**AIM OF THE EXERCISE**
The lines wanted run from the first one below through the one with "GGA-PBEsol predicts that cadmium". Return them exactly.

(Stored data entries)
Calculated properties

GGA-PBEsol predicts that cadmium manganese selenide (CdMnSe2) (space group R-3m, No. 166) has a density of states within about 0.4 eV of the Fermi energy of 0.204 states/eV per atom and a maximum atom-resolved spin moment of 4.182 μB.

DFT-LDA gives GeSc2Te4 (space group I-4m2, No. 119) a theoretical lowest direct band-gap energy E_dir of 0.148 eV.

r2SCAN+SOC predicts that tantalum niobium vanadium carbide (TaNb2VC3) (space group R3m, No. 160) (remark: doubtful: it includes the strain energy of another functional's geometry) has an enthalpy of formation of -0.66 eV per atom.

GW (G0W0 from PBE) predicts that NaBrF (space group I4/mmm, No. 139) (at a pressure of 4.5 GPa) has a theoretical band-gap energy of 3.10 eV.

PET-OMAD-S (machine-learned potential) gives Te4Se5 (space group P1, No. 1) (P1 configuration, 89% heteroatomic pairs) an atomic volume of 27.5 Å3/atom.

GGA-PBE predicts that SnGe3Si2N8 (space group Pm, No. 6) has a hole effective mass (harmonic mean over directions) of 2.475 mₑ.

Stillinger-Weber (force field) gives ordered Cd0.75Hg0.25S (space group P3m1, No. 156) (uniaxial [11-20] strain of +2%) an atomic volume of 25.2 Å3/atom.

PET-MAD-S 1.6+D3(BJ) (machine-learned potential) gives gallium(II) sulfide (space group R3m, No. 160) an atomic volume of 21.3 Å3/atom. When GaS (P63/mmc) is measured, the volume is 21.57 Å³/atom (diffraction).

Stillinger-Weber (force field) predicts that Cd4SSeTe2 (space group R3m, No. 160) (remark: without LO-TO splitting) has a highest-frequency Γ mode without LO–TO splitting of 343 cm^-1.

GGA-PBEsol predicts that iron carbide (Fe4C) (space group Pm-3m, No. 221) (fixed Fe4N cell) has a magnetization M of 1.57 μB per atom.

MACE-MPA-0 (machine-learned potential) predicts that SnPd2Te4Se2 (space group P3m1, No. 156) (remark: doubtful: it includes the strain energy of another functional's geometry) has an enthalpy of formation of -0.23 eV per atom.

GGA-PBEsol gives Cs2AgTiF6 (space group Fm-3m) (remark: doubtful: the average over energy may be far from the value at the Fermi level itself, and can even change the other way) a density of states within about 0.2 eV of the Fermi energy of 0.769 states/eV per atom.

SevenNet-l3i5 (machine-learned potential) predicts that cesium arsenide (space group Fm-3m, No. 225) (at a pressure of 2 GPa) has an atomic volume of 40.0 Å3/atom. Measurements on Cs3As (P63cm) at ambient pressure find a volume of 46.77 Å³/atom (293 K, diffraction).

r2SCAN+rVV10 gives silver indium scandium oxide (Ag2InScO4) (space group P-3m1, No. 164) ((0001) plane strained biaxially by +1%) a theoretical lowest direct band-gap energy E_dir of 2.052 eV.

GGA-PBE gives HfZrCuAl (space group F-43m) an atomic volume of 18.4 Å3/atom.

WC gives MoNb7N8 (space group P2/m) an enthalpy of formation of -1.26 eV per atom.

**REPLY TO THE TASK**
Calculated properties

GGA-PBEsol predicts that cadmium manganese selenide (CdMnSe2) (space group R-3m, No. 166) has a density of states within about 0.4 eV of the Fermi energy of 0.204 states/eV per atom and a maximum atom-resolved spin moment of 4.182 μB.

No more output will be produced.